## Selected extract:
Ridley Scott is perhaps the closest thing we have to a director of the stature of David Lean. Unabashedly old school he is never happier than when commanding armies of extras on a massive scale, so perhaps it was inevitable that he would eventually take on a biblical subject – the story of Moses. Here, the great man is played by a scowling Christian Bale who at the beginning of the film is fighting the Hitites alongside his ‘bessie mate’ Ramses (Joel Edgerton.) But when Ramses becomes pharaoh, word gets out that Moses is actually an adopted hebrew, a fact that gets him banished from Egypt and sent back to join ‘his people’ where before very long he is instructing them to seek their freedom.

There has already been some controversy about this film which features two caucasian actors in the lead roles and Scott’s reply (that it was all about getting funding and who would pay to see Mohammed Whatever in the lead role?) was understandably badly received, but I’m going to put that matter aside and concentrate on what’s on the screen, which really is a great big curate’s egg of a film. This being a Ridley Scott production, there are scenes of incredible cinematic splendour – the construction of the pyramids is amazing, the Plagues of Egypt are particularly jaw-dropping and the climactic parting of the waves is nail-biting stuff – but along the way we have to endure too many turgid scenes of people standing around in temples talking in (suspiciously contemporary terms) about fairly boring subjects. And one has to wonder why Scott bothered to engage the services of Sigourney Weaver when he wasn’t going to bother to give her anything to say. What I did like was the daring treatment of many of the accepted fantastical elements of Moses’ story. The parting of the waves is quite clearly a tsunami, we see Moses himself carving the ten commandments onto stone tablets and most contentious of all, ‘God’ is depicted as a scruffy kid with a bad haircut. Some will hate this, but what was the alternative? A white haired, bearded old geezer speaking in a stentorian voice? A bit too Life of Brian, methinks.

in the end, Scott does it his way and God help anyone who stands in his path. Overall, I enjoyed this, but those slow lengthy passages dragged down the final score somewhat. One thing is clear. When it comes to epic cinema, nobody else comes close to the majesty that is Ridley Scott. On a sad note, the film is dedicated to his brother, Tony, who took his own life in 2012.

## Work item:
Using the film review of Ridley Scott's treatment of the story of Moses, decide whether each statement below agrees with the review. Reply to each with yes or no, followed by the deciding words of the review, quoted exactly.
1. At the start of the film, Moses and Ramses are fighting on the same side.
2. The reviewer considers the scenes of people talking in temples to be too few.
3. In the film, Moses carves the ten commandments himself.

## Data supplied:
Computed values

Q: What does rVV10 give for C49 TiSi2 [Cmcm]?
A: The density of states within about 0.2 eV of the Fermi energy is 0.272 states/eV per atom.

Computed values

Compound & Symmetry & Case & Method & Remark & Result \\
\hline
PdPtGe & P63mc & (10-10) facet, 10.6 Å thin film & r2SCAN & - & electronic density of states near the Fermi level (within about 0.2 eV) 0.457 states/eV per atom \\
PtCu6 & I4/mmm & - & HISS & - & electronic density of states near the Fermi level (within about 0.2 eV) 0.221 states/eV per atom \\
AuAl & Pnma & (010) surface, 7.0 Å film & HSE06 & doubtful & electronic density of states near the Fermi level (within about 0.2 eV) 0.258 states/eV per atom \\
BaCuBi & P-6m2 & (11-20) surface, 6.9 Å film & PBEsol & - & electronic density of states near the Fermi level (within about 0.2 eV) 0.195 states/eV per atom \\
Sc2HfPd3Ge3 & Amm2 & (1 1 0) facet, 7.3 Å thin film & r2SCAN+SOC & - & electronic density of states near the Fermi level (within about 0.2 eV) 0.560 states/eV per atom \\
SrMg4 & I4/m & (001) surface, 10.6 Å film & HSE06 & - & electronic density of states near the Fermi level (within about 0.2 eV) 0.572 states/eV per atom \\
TaMo6 & R-3 & (11-20) facet, 5.9 Å thin film & PBEsol & - & electronic density of states near the Fermi level (within about 0.2 eV) 1.196 states/eV per atom \\
Pt2Pd3Zn2 & C2/m & (1 0 0) facet, 8.7 Å thin film & mBEEF & - & electronic density of states near the Fermi level (within about 0.2 eV) 0.808 states/eV per atom \\
VWMoRu & F-43m & (1 1 0) facet, 6.5 Å thin film & r2SCAN & - & electronic density of states near the Fermi level (within about 0.2 eV) 0.964 states/eV per atom \\
FeAlGe & P4/nmm & - & r2SCAN & - & electronic density of states near the Fermi level (within about 0.2 eV) 0.525 states/eV per atom \\
NbMnFeAl & F-43m & (1 1 0) facet, 6.2 Å thin film & TASK & - & electronic density of states near the Fermi level (within about 0.2 eV) 0.592 states/eV per atom; degree of spin polarisation around E_F -33.85 %; largest on-site spin moment 3.666 Bohr magnetons \\
Ca6ZnGa & I4/mmm & - & SG4 & - & electronic density of states near the Fermi level (within about 0.2 eV) 0.788 states/eV per atom \\
SrRhGa3 & I4mm & (100) surface, 13.0 Å film & HSEsol & - & electronic density of states near the Fermi level (within about 0.2 eV) 0.437 states/eV per atom \\
BaPd2Sn2 & P4/nmm & (1 0 0) facet, 4.7 Å thin film & HSE06 & - & electronic density of states near the Fermi level (within about 0.2 eV) 0.499 states/eV per atom \\
CuGaAl & P4/nmm & (100) surface, 16.3 Å film & HSE06 & - & electronic density of states near the Fermi level (within about 0.2 eV) 0.288 states/eV per atom \\
Co2PtNi2Al5 & - & (101) slab, ca. 8 Å thick, in the ordered crystal's own setting, outermost Al sites occupied by Si & r2SCAN & - & electronic density of states near the Fermi level (within about 0.2 eV) 0.428 states/eV per atom; degree of spin polarisation around E_F 20.36 %; largest on-site spin moment 1.791 Bohr magnetons \\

## Exercise answer:
1. Yes: "at the beginning of the film is fighting the Hitites alongside his ‘bessie mate’ Ramses"
2. No: "we have to endure too many turgid scenes of people standing around in temples talking"
3. Yes: "we see Moses himself carving the ten commandments onto stone tablets"